Working at Fashion Journal may look pretty sweet on our resumés. But unfortunately for us, it wasn’t always this way.
If you look hard enough on our CVs, you might just see some of the embarrassing and totally uncool jobs we first held.
From wearing XXL Hawaiian shirts at Smorgy's, to cleaning boys' toilets for ridiculously meagre sums of money, the FJ team has done it all.
Let our pain be your pleasure.
My first job was at Smorgy’s. I got to clear leftover food into buckets and wore a Hawaiian shirt that was 10 sizes too big. Glam! And once I saw a couple get married under the ‘Talking Tree.’ True romance.
My first job was at Wendy's. I was paid something shocking like $7.50 an hour and I gave free ice cream to all my friends. Not even sorry 'bout it
A Chinese restaurant connected to a pub when I was 14... I think.
Worst: It was connected to a pub and in a town centre of about 100 people.
Best: I used to get free fried rice or leftover meals at the end of my shift. Oh and it was money.
At the ripe age of 13, I became a cleaner of the local Scout hall. Cleaning the boy’s toilets was particularly traumatic, especially because I still thought boys had cooties.

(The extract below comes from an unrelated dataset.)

crystal  symmetry  case  functional  electronic density of states near the Fermi level (within about 0.4 eV) [states/eV per atom]
hexagonal NbMo3C2N2  P-6m2, #187  neutral C on the N site, 32-atom host supercell  GGA-PBEsol  0.279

When I was 23 the call centre I worked at stopped giving me shifts because I kept leaving behind half-eaten LCM bars at my desk, so I took a cash job at a car wash 'round the corner.
They let me smoke ciggies on the job, but they told me halfway through the shift they were gonna pay me $10 an hour with a free pie and Coke at lunch, so I told the boss to shove it and jumped the back fence.
I know what I'm worth.
I worked at an art gallery that asked me to clear out the knee-high piles of dirt from a “wine cellar” they discovered under a bookcase. It had been hidden there for years, untouched.
After spending half a day obliviously carting piles of garbage out of it, my boss appeared wearing a safety mask and told me it was because he thought the cellar was full of asbestos. I didn’t get a mask.
My first job was working at Beat Magazine as a kid during my school holidays. This was before there was email or internet or anything, and I remember collating the results of a readership survey by hand all day, every day for six weeks. I also had to make sure the evaporative cooler was full of icy water because the office was in a shitty old building with no ventilation or air con. If I spilt any of the water I got 50 lashes.
Miniworld, CBD car dealer, full of sharks. My first job at 21. The sales guys used to glue 50c pieces to the footpath outside, hide inside the showroom rolladoor on Elizabeth st, then come out and snigger as people spotted it and tried to pick it up...
I lasted three weeks. I finally resigned when I sold a guy (who was in the middle of a divorce and was trying to impress his kids) an open top mini moke he couldn’t afford. He came back the next day and tried to return it but the owner wouldn’t let him. The contract had been signed and an exorbitant finance deal was sold to him. He begged me to take it back, was happy to forgo deposit but I wasn’t allowed. I’ll never forget his face.